This was another new one for me, but I was at once drawn to its gentle vibration as my son placed it in my hand having borne it home in triumph from his lovely crystal lady Lizian. Despite its deceptively simple appearance, clear and translucent, like a good quality champagne jelly, Girasol Quartz is a stone of hidden depths. Its reflective qualities are due to the aluminium present in its chemical composition, adding an extra dimension to this crystal.
Girasol Quartz can also be known as Moon or Blue Opal, or Opalised Quartz, even though it is not actually an Opal. It is a gentle but powerful crystal, which can enhance and reflect feelings, therefore extremely useful for the guided direction of energy. It also enhances communication skills and is useful for dream work, visualisation and imagination.
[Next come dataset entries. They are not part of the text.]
{"compound": "Na5Er4Si4O16F", "space_group": "I-4", "method": "DFT-r2SCAN", "⟨V_Bader⟩(Na) [Å³]": 8.3, "⟨V_Bader⟩(Er) [Å³]": 12.1, "⟨V_Bader⟩(Si) [Å³]": 2.7, "⟨V_Bader⟩(O) [Å³]": 15.0, "⟨V_Bader⟩(F) [Å³]": 11.3}
{"compound": "Al2Co3Si3", "space_group": "P-1", "method": "DFT-r2SCAN", "⟨V_Bader⟩(Co) [Å³]": 14.9, "⟨V_Bader⟩(Al) [Å³]": 5.7, "⟨V_Bader⟩(Si) [Å³]": 13.4}
{"compound": "Ga2SbP", "space_group": "P-4m2", "method": "r²SCAN+rVV10", "⟨V_Bader⟩(Ga) [Å³]": 17.5, "⟨V_Bader⟩(Sb) [Å³]": 33.8, "⟨V_Bader⟩(P) [Å³]": 27.3}
{"compound": "AsSc2Zr", "space_group": "Cmcm", "method": "DFT-r2SCAN", "⟨V_Bader⟩(Sc) [Å³]": 13.4, "⟨V_Bader⟩(Zr) [Å³]": 25.2, "⟨V_Bader⟩(As) [Å³]": 32.0}
{"compound": "AgCuVO4", "space_group": "Pnma", "method": "r²SCAN+U", "⟨V_Bader⟩(Ag) [Å³]": 17.0, "⟨V_Bader⟩(Cu) [Å³]": 9.7, "⟨V_Bader⟩(V) [Å³]": 7.1, "⟨V_Bader⟩(O) [Å³]": 12.5}
{"compound": "CaY2InO", "space_group": "P4/mmm", "method": "DFT-r2SCAN", "⟨V_Bader⟩(Ca) [Å³]": 14.0, "⟨V_Bader⟩(Y) [Å³]": 18.5, "⟨V_Bader⟩(In) [Å³]": 44.9, "⟨V_Bader⟩(O) [Å³]": 13.9}
{"compound": "PbMnIn2Br6", "space_group": "P21/c", "method": "r²SCAN+U+rVV10", "⟨V_Bader⟩(Pb) [Å³]": 24.8, "⟨V_Bader⟩(Mn) [Å³]": 12.3, "⟨V_Bader⟩(In) [Å³]": 29.7, "⟨V_Bader⟩(Br) [Å³]": 36.2}
{"compound": "I2NpO2Pr", "space_group": "P4mm", "method": "r²SCAN+rVV10", "⟨V_Bader⟩(Pr) [Å³]": 18.6, "⟨V_Bader⟩(Np) [Å³]": 20.2, "⟨V_Bader⟩(O) [Å³]": 12.8, "⟨V_Bader⟩(I) [Å³]": 43.7}
{"compound": "Re2SbO6", "space_group": "C2/c", "method": "DFT-r2SCAN", "⟨V_Bader⟩(Re) [Å³]": 10.2, "⟨V_Bader⟩(Sb) [Å³]": 18.1, "⟨V_Bader⟩(O) [Å³]": 11.7}
{"compound": "GdInPd", "space_group": "P-62m", "method": "DFT-r2SCAN", "⟨V_Bader⟩(Gd) [Å³]": 18.4, "⟨V_Bader⟩(Pd) [Å³]": 24.7, "⟨V_Bader⟩(In) [Å³]": 23.5}
{"compound": "Ba4PdZn", "space_group": "C2/c", "method": "DFT-r2SCAN", "⟨V_Bader⟩(Ba) [Å³]": 44.0, "⟨V_Bader⟩(Pd) [Å³]": 46.0, "⟨V_Bader⟩(Zn) [Å³]": 47.1}
{"compound": "Pt2BrCl", "space_group": "R3m", "method": "r²SCAN+rVV10", "⟨V_Bader⟩(Pt) [Å³]": 17.1, "⟨V_Bader⟩(Br) [Å³]": 25.9, "⟨V_Bader⟩(Cl) [Å³]": 22.9}
{"compound": "MgO6PbTl2", "space_group": "R3", "method": "DFT-r2SCAN", "⟨V_Bader⟩(Tl) [Å³]": 16.2, "⟨V_Bader⟩(Pb) [Å³]": 13.8, "⟨V_Bader⟩(Mg) [Å³]": 4.8, "⟨V_Bader⟩(O) [Å³]": 13.4}
{"compound": "C5HN7", "space_group": "P21/c", "method": "r²SCAN+rVV10", "⟨V_Bader⟩(C) [Å³]": 8.3, "⟨V_Bader⟩(H) [Å³]": 2.2, "⟨V_Bader⟩(N) [Å³]": 16.8}
{"compound": "As3Rb2", "space_group": "Fmmm", "method": "r²SCAN+rVV10", "⟨V_Bader⟩(Rb) [Å³]": 30.1, "⟨V_Bader⟩(As) [Å³]": 37.1}
{"compound": "Ba2AlSi", "space_group": "Amm2", "method": "DFT-r2SCAN", "⟨V_Bader⟩(Ba) [Å³]": 33.0, "⟨V_Bader⟩(Al) [Å³]": 30.4, "⟨V_Bader⟩(Si) [Å³]": 42.8}
{"compound": "S4Zr3", "space_group": "Cmmm", "method": "DFT-r2SCAN", "⟨V_Bader⟩(Zr) [Å³]": 13.4, "⟨V_Bader⟩(S) [Å³]": 24.4}
{"compound": "AsBiK2Yb2", "space_group": "P4mm", "method": "r²SCAN+rVV10", "⟨V_Bader⟩(K) [Å³]": 26.4, "⟨V_Bader⟩(Yb) [Å³]": 21.1, "⟨V_Bader⟩(Bi) [Å³]": 63.9, "⟨V_Bader⟩(As) [Å³]": 54.2}
{"compound": "Ag2Bi2O6Pd", "space_group": "C2/m", "method": "DFT-r2SCAN", "⟨V_Bader⟩(Ag) [Å³]": 26.4, "⟨V_Bader⟩(Bi) [Å³]": 19.8, "⟨V_Bader⟩(Pd) [Å³]": 11.1, "⟨V_Bader⟩(O) [Å³]": 14.2}
{"compound": "Ge2Ru3Sc3Si", "space_group": "P-62m", "method": "DFT-r2SCAN", "⟨V_Bader⟩(Sc) [Å³]": 10.1, "⟨V_Bader⟩(Ru) [Å³]": 19.9, "⟨V_Bader⟩(Ge) [Å³]": 20.2, "⟨V_Bader⟩(Si) [Å³]": 11.3}
{"compound": "DyP2Pt8", "space_group": "C2/m", "method": "DFT-r2SCAN", "⟨V_Bader⟩(Dy) [Å³]": 15.1, "⟨V_Bader⟩(Pt) [Å³]": 17.6, "⟨V_Bader⟩(P) [Å³]": 11.1}
{"compound": "Hf2P4Pd4Ti", "space_group": "Pm", "method": "DFT-r2SCAN", "⟨V_Bader⟩(Hf) [Å³]": 12.8, "⟨V_Bader⟩(Ti) [Å³]": 10.1, "⟨V_Bader⟩(Pd) [Å³]": 17.0, "⟨V_Bader⟩(P) [Å³]": 18.3}
{"compound": "O6RhRuTa", "space_group": "P42nm", "method": "DFT-r2SCAN", "⟨V_Bader⟩(Rh) [Å³]": 11.5, "⟨V_Bader⟩(Ru) [Å³]": 10.8, "⟨V_Bader⟩(Ta) [Å³]": 9.1, "⟨V_Bader⟩(O) [Å³]": 11.2}
{"compound": "CaCu3O12V4", "space_group": "R-3", "method": "r²SCAN+U", "⟨V_Bader⟩(Ca) [Å³]": 10.6, "⟨V_Bader⟩(Cu) [Å³]": 9.4, "⟨V_Bader⟩(V) [Å³]": 6.7, "⟨V_Bader⟩(O) [Å³]": 10.7}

It is a good crystal for anyone working in the creative sectors and it will forge new channels of communication between group members, gently resolving difficulties and illustrating solutions. This gentle crystal can also take a step backwards in past lives to heal negative experiences that affect the present day, wiping the memory clean to allow positive progress. It has physical healing properties that help on all levels and may be useful for metabolic disorders and fatigue.
Holding my Girasol Quartz, I had the wonderful sensation of gentle warmth and spring rain… a freshener for the soul if you will, with a vibration as light and soft as cat fur…
I love my four Girls dearly and although they are not particularly ‘bitey’ or ‘scratchy’ cats, they do not have the same innate quality of gentleness that I loved so much in my old cat, Walter. The Girls are strong, independent women of the 21st Century with their paws firmly, but daintily, planted in the modern world, while Walter possessed a gentleness of spirit and manner that seemed to belong to earlier, gentler times.
Walter’s life started, inauspiciously enough, on the 17th March 1993, when my tabby gave birth to a litter of four, two black girls and two tabby boys. The others quickly found homes, but Walter remained with me, through accident or design, I can never be sure…
He grew up to be the perfect gentleman, impeccably housetrained, kind and courteous. Pleasant to my dog, although not above wrestling her to the floor and giving her a good kicky scratch if she presumed too much upon his person. (She was a little dog and enthusiastic cat-lover when she was a puppy, although as she grew up, she learned to value Walter for his companionship and comfort.) He was the perfect cat to teach my sons respect for cats, never objecting to sticky fingers in his fur and only placing the gentlest of restraining paws on hands when the stroking got a little too enthusiastic…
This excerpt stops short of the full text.